I wrote what I still think is a brilliant analysis of the Odyssey long before I had actually read the Odyssey. I think I had struggled through book 1 in the original. If anyone has come across How to talk about books I have not read by the French postmodernist academic. You can get greater perspective on a text if you aren’t hindered by considering all those trees and make a guess at what the wood must look like.
My theory on the Odyssey brilliant that it was merely developed from watching the film Sommersby which itself is a wordier version of the French original La retour de Martin Guerre. I pitched it to some class mates. What if Odysseus is actually who he says he is Metis not one person, like the fellowship of the black arrow last man standing takes the prize. What if one of the stories he tells about who he truly is is closer to the truth than any of the others. That he is a sea pirate who was captured by Pharaoh because their group was too slow leaving with the pillage of slave girls and bronze cooking vessels so beloved of Homeric heroes. Then I didn’t even have to read the Odyssey. Every now and then someone would come up and say if that’s true explain this. Why does his dog recognise him. Why doesn’t Penelope say something. What about the scar. And all I had to do was solve each problem one by one like a good defence attorney or publicist.

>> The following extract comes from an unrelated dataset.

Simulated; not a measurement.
{"formula": "K5Np3O12", "space_group": "P-62m", "property": "Bader charges", "method": {"name": "r²SCAN+U (U = 1 eV on Np), with Bader's analysis of the density", "program": "our DFT code", "known_error": "In our tests on over 100 crystals, our DFT code's and VASP's mean charges of an element differed by 0.01 e in the median, and by about 0.3 e at most, in perchlorates, where our DFT code's match a calculation with all the electrons."}, "notes": ["Sites are numbered by element in the order of the structure's list, and are given only where an element's atoms differ by 0.05 e or more.", "A Bader charge is not an oxidation state: in a salt it's usually smaller, and in an alloy it also counts how the atoms share the space.", "Our own script averages the atoms' charges, and gives any maximum of the density on a bond between two like atoms of a non-metal or metalloid to those atoms.", "Electrons between the atoms, as in an electride, count as an atom's unless the density has a maximum there.", "The values leave out spin–orbit coupling.", "The remaining notes are on the crystal's structure and ground state.", "The ground state's moments on neptunium are the spins alone, without the orbital moments that spin–orbit coupling brings. The real moments on neptunium, and their order, may be quite different, or they may vanish.", "r²SCAN+U can choose the wrong magnetic order, or give one to a crystal that really has none."], "caution": "The crystal's structure or ground state is in some doubt; see the notes after the results.", "values": {"mean_charges_e": {"K": 0.86, "Np": 2.82, "O": -1.07}, "charges_of_unlike_sites_e": {"O1": -1.12, "O2": -1.11, "O3": -1.02}, "mean_basin_volumes_Å3": {"K": 18.8, "Np": 14.8, "O": 16.2}}, "structure": {"cell": {"a": 10.66, "c": 3.491}, "sites": [["K", "2c", "1/3", "2/3", 0], ["K", "3f", 0.2855, 0, 0], ["Np", "3g", 0.6605, 0, 0.5], ["O", "3f", 0.5392, 0, 0], ["O", "3f", 0.7809, 0, 0], ["O", "6k", 0.2019, 0.7661, 0.5]], "relaxed_in": "r²SCAN+U (U = 1 eV on Np)", "starting_structure": "a calculated one from the Alexandria database"}, "ground_state": {"method": "r²SCAN+U", "program": "our DFT code", "energy_above_hull_meV_per_atom": 52, "magnetic_order": "antiferromagnetic", "kind_of_order_is_decided_in_this_method": false}, "notes_on_the_results": {"notes": ["The basins leave out 3% of the cell, where the density is under 0.001 electrons per bohr³.", "The remaining notes are on the crystal's structure and ground state.", "The magnetic order is undecided, since the lowest states are too close to rank with confidence.", "The crystal comes out as a metal with its U, which suits insulators: a U favours moments, and an order of charges or orbitals that would open a gap can be missed."]}, "run_times": {"this_property": ["Our DFT code, r²SCAN+U single point with Bader charges (40 atoms, 175 k-points, spin-polarised): 4.3 min on 16 vCPUs (Intel Xeon)."]}}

Would the world miss out by not listening to some kid with a fancy tinselly theory about a book he could not read. The late professor shared a one line summary of one of her lectures that the Ramayana is not really another version of the Odyssey but a retelling of the Illiad. It involves a captured princess and a war band setting out to a distant land to rescue her. I said at the time this is either a very shallow interpretation or one of complete genius. In essence you are also inferring that the Odyssey is merely a retelling of the Illiad. But she didn’t give me the full lecture because of my constant teasing. I think I missed out.
I know there is a snobbery to classics and an arrogance among young men now some women but I think it hurts us and the discipline. No she could not appreciate some of the more touching moments the pathos of some of the memorable lines of poetry. She never really made any connection with the poetry of Homer. What she picked up on were broader structural connections between world epics not just indian and European. I think it can be too easy to dismiss other disciplines when from time to time a layperson writes a sensational book that claims to have resolved a classical problem. For me I would never have looked into the destruction of the Library of Alexandria but for that layperson’s populist take. I’m not suggesting non-specialists always offer the final answer like Michael Ventris. But they can put a fire under lazy students and kick start wider debate.
I guess I want to say as I get older I feel sad at the way I have excluded non-specialists who are embarrassed when pointed out that they cannot read the original text only translations and secondary sources. We should learn more eat their wisdom leaving what is unhelpful the way the Romans consumed Greece. And Greece consumed Sumer via Anatolia and North Africa via Egypt and possibly the classical world consumed China and India. If they refused to engage at all with barbarians who spoke no Greek maybe Homer would not have been able to write anything at all.